PRESIDENT OBAMA and Congress continue to wrestle with competing ideas to fix America’s housing crisis, ranging from abolishing Fannie Mae and Freddie Mac to introducing new regulations for repairing the rickety mortgage-financing system years after it crashed. To understand the enduring nature of today’s housing-system mess, it is not really necessary to do much more than to look backward. To look, that is, at the careers of two former prominent politicians, each of whom has played an integral role in American finance in recent decades.
The first is former Connecticut senator Chris Dodd; the other is former Massachusetts representative Barney Frank. Both men have a lot in common. Both are Democrats. Both were influential members of their chambers’ banking and financial-services panels (they chaired their respective committees when Congress passed the Dodd-Frank financial-reform law in July 2010). Both personified the cozy tripartite relationship involving big banks, big housing and big government. And both pooh-poohed the skeptics and stoutly defended Fannie Mae and Freddie Mac—long after many experts were warning that those huge government-sponsored enterprises (GSEs) had overextended themselves in the frothy U.S. housing market before the crash.
When it came to listening to dissenting voices, Frank was a bully and proud of it. During one subcommittee hearing, when Congressional Budget Office director Robert Reischauer expressed concerns about taxpayer liabilities if Fannie and Freddie encountered financial difficulty, Frank responded so vehemently that the subcommittee chairman, the gentlemanly Texan Henry B. Gonzalez, admonished him to stop badgering the witness. His propinquity to Fannie Mae was manifest when the company hired his domestic partner upon his graduation from business school at Dartmouth and in the $75,000 that Fannie donated to a Boston nonprofit group cofounded by Frank’s mother. As Gretchen Morgenson and Joshua Rosner observe in their 2011 book, Reckless Endangerment, “Frank was a perpetual protector of Fannie, and those in his orbit were rewarded by the company.”
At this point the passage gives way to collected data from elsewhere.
Q: What does r²SCAN+rVV10 give for trigonal silicon nitride (101̄0)/hexagonal molybdenum disulfide (0001)?
A: The work of interfacial separation is 0.66 J m⁻², the d_min (film–substrate) is 2.31 angstrom and the dipole potential step across the interface is 0.99 eV.

Task: estimate the r²SCAN+rVV10 result for Sr₂ZnN₂ (001)/calcium titanate (010).
Answer: work of interfacial separation 3.04 J m⁻², d_min (film–substrate) 2.07 angstrom and dipole potential step across the interface -3.97 eV

Q: What does r²SCAN+rVV10 give for sodium (110) bonded to Ta-terminated tantalum nitride (0001) (tungsten carbide type)?
A: The work of separation (WoS) is 1.62 J m⁻², the W_adh (upper limit 2 × metal surface energy) is 0.53 J m⁻², the wetting angle is 0 deg and the equilibrium interface separation deq is 2.86 angstrom.

Q: What does r²SCAN+rVV10 give for P63/mmc Ti2AlN(0001) on R-3m B6As(01-12) (remark: this method failed a lab check: work of separation)?
A: The work of interfacial separation is 4.88 J m⁻².

Task: estimate the r²SCAN+rVV10 result for HgCdTe₂ (100) [zincblende (110)]/cadmium telluride (110), coincidence cell 2.
Answer: work of separation (WoS) 0.75 J m⁻², closest approach of atoms across the junction 2.82 angstrom and potential energy step across the interfacial dipole layer -0.12 eV

Q: What does r²SCAN+rVV10 give for CuZn(110) on N-ended Ta2N(11−21) (ε-Fe2N structure)?
A: The work of separation (WoS) is 2.03 J m⁻², the W_adh (upper limit 2 × metal surface energy) is 2.03 J m⁻², the wetting angle is 75 deg and the equilibrium interface separation deq is 1.49 angstrom.

Task: estimate the r²SCAN+rVV10 result for Fm-3m NiSi2(111) on Pmn21 AgCd2GaS4(100) (remark: this method failed a lab check: work of separation).
Answer: work of interfacial separation 1.00 J m⁻²

Task: estimate the r²SCAN+rVV10 result for yttrium phosphide (100)/niobium-tin (100).
Answer: work of interfacial separation 1.89 J m⁻², d_min (film–substrate) 2.41 angstrom and contact potential 0.37 eV

Task: estimate the r²SCAN+rVV10 result for Pbam Pb3O4(100) on C2/m MgMoO4(010).
Answer: work of interfacial separation 0.43 J m⁻², d_min (film–substrate) 2.08 angstrom and dipole potential step across the interface -0.20 eV

Q: What does r²SCAN+rVV10 give for Bi₂OS₂ (001)/AlInP₂ (001) [zincblende (100)]?
A: The work of interfacial separation is 0.64 J m⁻², the d_min (film–substrate) is 2.96 angstrom and the dipole potential step across the interface is -0.49 eV.

Task: estimate the r²SCAN+rVV10 result for C2/m TaAs2(20-1) on P-3m1 BaMg2P2(10-11) (remark: this method failed a lab check: work of separation).
Answer: work of interfacial separation 0.88 J m⁻²

Q: What does r²SCAN+rVV10 give for silver thioarsenite (112̄0)/KErS₂ (0001)?
A: The work of interfacial separation is 0.58 J m⁻², the d_min (film–substrate) is 2.52 angstrom and the dipole potential step across the interface is 2.47 eV.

Calculated properties

Within HISS, the (1 0 0) face of Au₂GaLaSi in P4/nmm (t_film = 8.7 Å) is found to have a theoretical bandgap of 0.00 eV.
The (0 0 1) face of arsenopyrite-type AsFeTe (t_film = 11.2 Å) was studied in r²SCAN, where its theoretical bandgap equals 0.00 eV.
Within PBEsol+DMFT, Ga₃Ge₂La₃Mn in P-62m (remark: not the ground state) is found to have a theoretical bandgap of 0.00 eV.
Within HISS, the (101) surface of Sc3Ni2Ga in P4/mmm (12.0 Å film) is found to have a theoretical bandgap of 0.00 eV.
Within r2SCAN+rVV10, an atomically thin sheet of ordered In₀.₇₅Ga₀.₂₅Se in Cm (2-layer slab) is found to have a theoretical bandgap of 1.47 eV.
Within HSE06, GeO₈TiZr₂ in Cmmm is found to have a theoretical bandgap of 3.34 eV.
Within HSE06, Li2AlGaTe2Se2 in P1 is found to have a theoretical bandgap of 2.99 eV.
Ag₄Pt₄Sc₃Y in Cm was studied in HSE06, where its theoretical bandgap equals 0.00 eV.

Ge2PbSn3 (space group Imm2, orthorhombic), (010) slab, 13.4 Å thick layer; DFT-PBEsol; mean nearest-neighbour distance 2.715 Å; slab thickness between the outermost nuclei 12.16 Å; min. internuclear distance 2.663 Å
Ge3Si3Sn (space group Imm2, orthorhombic); DFT-PBE; a-axis lattice constant 4.065 Å; b-axis length 4.069 Å; cell parameter along the c axis 40.30 Å
ordered WGe0.5Si1.5 (space group Amm2, orthorhombic); DFT (LDA); DOS near E_F (about ±0.2 eV) 0.122 states/eV per atom
ordered Ga0.8Al0.2As (space group I-4, tetragonal); PET-OMat-S+D3(BJ) (machine-learned potential) (remark: without LO-TO splitting); highest-frequency Γ mode without LO–TO splitting 350 cm-1
η2-AlCu (space group C2/m), (100) surface, 6.0 Å film; DFT-r2SCAN; surface energy σ 1.6 J m⁻²
Al3B8Mg (space group P6/mmm, hexagonal), neutral vacant Al site (site 2 of 2), pure-element reservoirs, 48-atom supercell; DFT-PBE (remark: doubtful); formation energy E_f 0.1 eV
TaTe8Zr3 (space group P2/m, monoclinic), freestanding sheet, 2 layers thick; PBE+D3(BJ); energy of cleavage 0.6 J m⁻²
CoPtNi (space group I4mm); DFT-PBE; DOS near E_F (about ±0.2 eV) 1.081 states/eV per atom; Fermi velocity averaged over the Fermi surface 3.285 10⁵ m/s; near-E_F spin polarization -65.50 %; highest spin magnetic moment among all atomic sites 1.847 Bohr magnetons
TiIrO4 (space group Cmmm); DFT-PBEsol; V/N 11 Å^3/atom
CuPt-ordered Ga0.5Al0.5As; PBE+D3; calculated maximum gap around the Fermi energy 0.640 eV; calculated occupied-unoccupied gap 0.640 eV
orthorhombic PdS2 (space group Pbca), sheet, 1 layer; MACE-MPA-0 (machine-learned potential) (remark: doubtful: it includes the strain energy of another functional's geometry); formation energy per atom -0.2 eV per atom
ordered Hf0.5Zr0.5 (space group P-6m2, hexagonal), (11-20) slab, 6.3 Å thick layer; AM05 (remark: doubtful); DOS near E_F (about ±0.2 eV) 1.065 states/eV per atom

Calculated properties

When HfGeSi$_2$O$_8$ in C222 is calculated with SevenNet-l3i5 (machine-learned potential), the highest zone-centre vibration of the computed cell is 893.5 cm⁻¹.
We ran PET-OMat-S (machine-learned potential) on the (110) surface plane of fcc Cu (7.6 Å slab) and found that its surface energy is 1.70 J/m2. When Cu (Fm-3m) is measured, the mean surface energy is 1.78 J/m².
When tetragonal HfO$_2$ is calculated with PBE0@PBE, the computed smallest direct gap is 7.332 eV. When HfO2 (monoclinic, P21/c) is measured, the smallest direct gap is 5.61 eV (powder, 300 K, diffuse reflectance).
We ran GGA-PBEsol on the (100) surface plane of NiCoSi$_4$ in Pmmn (7.5 Å slab) and found that its work function is 5.06 eV.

Computed values

Crystal; Space group; Case; Theory; Remark; Result
HfPdAs(101̄0); P6̄2m; 23.0-Å-thick slab; rev-vdW-DF2; doubtful: it includes the strain energy of another functional's geometry; specific surface energy 1.72 J/m^2
VIr₂; I4₁/amd; -; vdW-DF2; -; "mean density of states in a window of roughly ±0.4 eV centred on EF 0.878 states/eV per atom; max. atomic spin moment ms 0.001 μB"
Mg₂Zn₂Se₃Te; Cm; -; r²SCAN+D3(BJ); -; direction-averaged hole mass mh (harmonic mean) 0.388 m_e
Pd₅Ag₄(100); I4/mmm; 8.4-Å-thick slab; DFT-HSE06; -; work function Φ 4.57 eV
Sc6MoAs2; P-62m; (10-10) surface, 12.6 Å film; DFT-r2SCAN; -; "mean nearest-neighbor separation 2.764 angstrom; slab thickness between the outermost nuclei 10.96 angstrom; minimum nearest-neighbour distance 2.679 angstrom"
rock salt titanium carbide; -; sulfur replacing carbon, substituted fraction x = 1/27; r²SCAN+D3(BJ)-ATM; -; mean density of states in a window of roughly ±0.4 eV centred on EF 0.170 states/eV per atom
TiMn₂Ga₃(100); Cmmm; 5.7-Å-thick slab; MACE-MPA-0 (machine-learned potential); -; specific surface energy 1.43 J/m^2
MgSc₆Cu₅; Cmmm; neutral scandium-on-copper antisite (site 3 of 3), relative to the pure elements, supercell of 36 atoms; DFT-r2SCAN; -; E_f 1.69 eV
Mo3Pd2N; P4132; (001) surface, 8.5 Å film; HSE03; -; theoretical band gap 0.00 eV
BaSrF2; R-3m; -; DFT-PBEsol; -; theoretical band gap 0.00 eV
Li₂BaSrBi₂; C2/m; -; DFT-PBEsol; -; volume 30.2 Å³/atom
tungsten trioxide (WO₃); P4̄2₁m; -; DFT-r2SCAN; -; "cell length a 7.590 angstrom; unit-cell parameter c 3.894 angstrom"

Formula, Symmetry, System, Method, Remark, Result
Sn2Sb2Te3S2, #8, -1.5% (100) biaxial strain, PBEsol, -, "mean in-plane stress, positive in tension -1.641 GPa"
CrRuP, Pnma, "+2.4% biaxial strain in the (001) plane, other dimensions held", PBEsol, -, "largest spin moment on one atom 2.570 μB; energy relative to the unstrained cell 19.32 meV/atom; mean in-plane stress, positive in tension 9.775 GPa"
Tl2NiH4, #139, -, SCAN, -, density of states within about 0.2 eV of the Fermi level 0.224 states/eV per atom
KHgN3O6, #146, -, r2SCAN, doubtful, hole mass (harmonic mean over directions) 1.461 m_e
HgZn3Se2Te2, #160, -, r2SCAN, -, formation energy -0.5 eV per atom
RbKCdO2, #107, +3% (001) biaxial strain, PBEsol, -, calculated band gap 1.7 eV
AgSnGaF6, #143, -, r²SCAN+rVV10, doubtful, hole mass (harmonic mean over directions) 5.725 m_e
BaSrLuFeO6, #216, -, r2SCAN, -, electron effective mass 0.92 electron masses
LuV4Cu3O12, #204, -, PET-OMat-S (machine-learned potential), -, bulk modulus 208 GPa
Ga4TeS3, #12, P1 atomic arrangement with 44% mixed pairs, r²SCAN+D3(BJ), doubtful: it includes the strain energy of another functional's geometry, energy relative to the Cm order -12.21 meV/atom
RbFeF6, #166, ++− spin pattern, LDA+U, -, magnetic moment 0.1 μB per atom
Mg2ZnO3, I4/mmm, "+1% biaxial strain in the (100) plane, other dimensions held", PBEsol, doubtful, hole mass (harmonic mean over directions) 0.844 m_e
At the r2SCAN+rVV10 level, BiO4N(100) surface (space group P2_1/c, No. 14) shows a semilocal electron affinity of 4.56 eV and a semilocal ionisation energy of 7.67 eV.
According to r2SCAN+D4, Hf2GeTe2(0001) surface (space group P-3c1, No. 165) has a surface energy of 0.11 J/m².
According to r²SCAN, the barium silver scandium oxide Ba2AgScO4 (space group P4/mmm, No. 123) has a formation energy of -2.72 eV per atom.
According to r²SCAN, Sr4Ce4O11(O2) (space group Pm) has a bulk modulus of 120 GPa.
At the r2SCAN+rVV10 level, TlPa3O8 (space group R-3m) shows a density of 9.50 g/cm³, an energy above competing phases of 48 meV/atom and a cohesive energy of 7.27 eV/atom.
At the r²SCAN level, AcTh2P3 (space group Immm) shows a volume of 27.0 Å³ per atom.
According to r²SCAN, Li8CdSn4Te3S10 (space group C2) has a net magnetic moment of 0.00 μB per atom.
At the HSE level, the barium titanium oxide Ba3TiO5 (space group I4/mcm, No. 140) shows a volume of 17.6 Å³ per atom.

And what about Dodd? He, too, defended Fannie and Freddie, denying that they were in serious financial straits even after Treasury Secretary Hank Paulson sought to augment capital and regulatory requirements for the GSEs as part of a bailout package. Dodd promoted legislation to assist troubled subprime-mortgage lenders such as California-based Countrywide Financial when they faced collapse after the housing bubble burst. It later turned out that he had accepted below-market mortgage rates from Countrywide for refinancing his Washington and Connecticut homes. The Senate Ethics Committee concluded that, while Dodd had not knowingly pursued special treatment, he should have investigated the matter when he discovered that Countrywide had placed him in a special category of customers.
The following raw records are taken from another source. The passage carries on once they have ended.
Formula, Symmetry, Case, Functional, Remark, Heat of formation [eV/atom]
Ba2PbTe3, #164, -, GGA-PBEsol, -, -1.27
Y2Au4In3, #164, -, GGA-PBEsol, -, -0.61
Be2AlGaSi2N6, #1, -, r2SCAN+D3(BJ), doubtful: it includes the strain energy of another functional's geometry, -1.28
WMo2CrC4, #44, "Imm2 configuration, 44% heteroatomic pairs", MACE-MPA-0 (machine-learned potential), -, -0.04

Computed values

Compound, System, Theory, Dipole moment (0.2 Å apart) [D], Dipole moment (0.25 Å apart) [D], Dipole moment (0.3 Å apart) [D], Dipole moment (0.35 Å apart) [D], Dipole moment (0.4 Å apart) [D], Dipole moment (0.45 Å apart) [D]
isolated neutral B–Au atom pair, "lowest electronic state located, positive if the negative end points away from Au", scalar-relativistic r2SCAN, -0.59, -0.92, -1.29, -1.31, -1.12, -0.99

crystal  space group  case  functional  mean nearest-neighbour (NN) spacing [Å]  separation of the film's two opposite outermost atomic planes [Å]  smallest interatomic separation [Å]
In3 P2 Sb1  I-4m2, tetragonal  (100) surface, 6.5 Å slab  GGA-PBEsol  2.594  5.181  2.541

According to DFT-r2SCAN, K2MgNp3O12 (C2/m) has a volume of 17 Å³/atom.

At the DFT-r2SCAN level, SrZnAl2 (Cmcm) shows a volume of 23 Å³/atom.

DFT results

We ran HSEsol on the (100) facet of Sn2In4Au3 (I-4m2) (7.0 Å film) and found that its calculated electronic band gap is 0.0 eV.

When the point defect Ni(Pt) in GaIn8Pt3 (Pm-3m) (1 in 6) is calculated with HSE06 hybrid DFT, the average DOS within approximately ±0.4 eV of the Fermi level is 0.288 states/eV per atom.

First-principles data

AuPuBr₄ [C2/c] | r2SCAN+rVV10 shifted to the HSE06 gap | static refractive index n(0): 1.92 | electronic contribution to the dielectric constant: 3.67 | n(589 nm): 1.96 | zero-frequency electronic birefringence Δn(0): 0.192 | birefringence at 589 nm: 0.213 | Abbe number: 26
ruthenium tetrabromide [Cmmm] | r2SCAN+rVV10 shifted to the HSE06 gap | static refractive index n(0): 2.86 | electronic contribution to the dielectric constant: 8.17 | n(589 nm): 2.84 | zero-frequency electronic birefringence Δn(0): 0.661 | birefringence at 589 nm: 0.678 | optical absorption edge at 1 μm⁻¹ (direct transitions only): 1.59 eV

Q: What does B3LYP+SOC give for In₆AlAs₇ [R3m]?
A: The calculated minimum direct band gap is 0.594 eV.

Q: What does HISS give for Ga5AlN6 [Cmmm] (-2% biaxial strain in the (001) plane)?
A: The calculated minimum direct band gap is 3.639 eV.

Q: What does PBE0 give for Bi2S2Te [C2/m]?
A: The calculated minimum direct band gap is 2.311 eV.

Q: What does GW (G0W0 from r2SCAN) give for ordered Hg₀.₂₅Zn₀.₇₅Se₀.₂₅Te₀.₇₅ [R3m]?
A: The calculated minimum direct band gap is 0.731 eV.

Q: What does DSH give for AlBN2 [Pmc21]?
A: The calculated minimum direct band gap is 6.767 eV.

Task: estimate the HSE result for AgAlO2 [I-42d].
Answer: calculated minimum direct band gap 2.644 eV

In the lab, ZnSiAs2 (chalcopyrite, I-42d) at ambient pressure shows a smallest direct gap of 2.12 eV (300 K, A transition, pseudodirect material).
Task: estimate the evGW0@PBEsol result for chalcopyrite zinc silicon arsenide [I4̄2d] (at a pressure of 6 GPa).
Answer: calculated minimum direct band gap 1.329 eV

Task: estimate the HSE result for LiTaO2 [P63/mmc].
Answer: calculated minimum direct band gap 2.702 eV

Experimentally, unstrained SnO (P4/nmm) has a smallest direct gap of 2.27 eV.
Q: What does mBEEF give for stannous oxide [Pmn2₁] (+1% biaxial strain parallel to (001))?
A: The calculated minimum direct band gap is 2.497 eV.

Q: What does sX-LDA give for GaBNAs [Amm2] (in the unit cell of AlBNAs)?
A: The calculated minimum direct band gap is 2.197 eV.

Task: estimate the TASK result for Na2AuCuSe2 [C2/m].
Answer: calculated minimum direct band gap 1.835 eV

Task: estimate the HSE result for spinel ZnGa2O4 [Fd-3m] (at 1.5 GPa).
Answer: calculated minimum direct band gap 4.610 eV

Q: What does HISS give for CaPdSb2O6 [R3] (on the lattice of CaPdBi2O6)?
A: The calculated minimum direct band gap is 2.633 eV.

In the lab, SiO2 (P42/mnm) shows an optical gap of 8.75 eV (single crystal, 290 K, optical absorption threshold).
Task: estimate the HSE result for fluorite-type silicon dioxide [Fm3̄m].
Answer: calculated minimum direct band gap 3.589 eV

Q: What does sX-LDA give for CdLa₂SiO₆ [R3̄]?
A: The calculated minimum direct band gap is 5.706 eV.

Task: estimate the GW (G0W0 from r2SCAN) result for ordered NaBeAs₀.₂₅P₀.₇₅ [I4mm] (at a pressure of 9 GPa).
Answer: calculated minimum direct band gap 2.622 eV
DFT results

We ran r²SCAN+rVV10 on an O atom (bonded to C and Hf, and to Ru of the surface; one of 2 alike) of intact adsorbed Hf(OMe)4 on Ru(0001)-(2×2) with 0.25 ML of O in hcp sites (0.99 nm⁻² coverage) and found that its O-C bond distance is 1.43 Å, its O-Hf bond distance is 2.15 Å, its oxygen–ruthenium bond distance to the surface is 2.16 Å and its z coordinate relative to the highest non-hydrogen atom of the slab without adsorbate is 0.9 Å.
When an O atom (bonded to C, and to Al of the surface) of intact adsorbed butanal on amorphous Al2O3 with 7.2 OH per nm² (coverage 0.90 per nm²) is calculated with r²SCAN+rVV10 (remark: one small patch, and a learned potential made the glass; the surface is metastable, as it has a lower form), the O-C bond distance is 1.23 Å, the oxygen–aluminum bond distance to the surface is 1.98 Å and the z coordinate relative to the highest non-hydrogen atom of the slab without adsorbate is -0.1 Å.
When an O atom (bonded to C, and to Si of the surface) of intact adsorbed tBuCOOH on dehydrated amorphous SiO₂ with strained, exposed Si sites and 1.4 free OH/nm² (0.69 nm⁻² coverage) is calculated with r²SCAN+rVV10 (remark: one small patch, and a learned potential made the glass; the surface is metastable, as it has a lower form; at best metastable, as a reacted form is lower), the O-C bond distance is 1.27 Å, the oxygen–silicon bond distance to the surface is 1.78 Å and the z coordinate relative to the highest non-hydrogen atom of the slab without adsorbate is 0.0 Å.
When an O atom (in CHO2; bonded to C, and to In of the surface) of reacted HCOOH (split into CHO2 (on In and Zn) and H (on O)) on bare amorphous InGaZnO4 (coverage 0.86 per nm²) is calculated with r²SCAN+rVV10 (remark: one small patch, and a learned potential made the glass; other products may be lower), the O-C bond distance is 1.25 Å, the oxygen–indium bond distance to the surface is 2.20 Å and the z coordinate relative to the highest non-hydrogen atom of the slab without adsorbate is 0.4 Å.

Mark Calabria, director of financial-regulation studies at the Cato Institute, wrote in 2010 that nothing in the Dodd-Frank legislation ended the huge intervention by the U.S. government in the mortgage market. Nor would it help avoid the next crisis. He wrote:
Perhaps it should come as no surprise that Sen. Christopher Dodd and Rep. Barney Frank, the bill’s primary authors, would fail to end the numerous government distortions of our financial and mortgage markets that led to the crisis. Both have been either architects or supporters of those distortions. One might as well ask the fox to build the henhouse.
So should it really come as a surprise to anyone that the Dodd-Frank bill, which was supposed to prevent a recurrence of the housing crisis, is riddled with problems that Congress continues to attempt to remedy? Three years after its passage, the bill increasingly resembles a new Washington Monument—to folly and hubris. Even its supporters acknowledge its shortcomings. Writing in the Wall Street Journal, for example, Alan S. Blinder, a former vice chairman of the Federal Reserve, noted, “The Dodd-Frank Act is taking on water fast.” The consequences for banks and the economy could be dire. Yet it needs to be said that most of the critics of the law, including Blinder, would address concerns about it with yet more regulation.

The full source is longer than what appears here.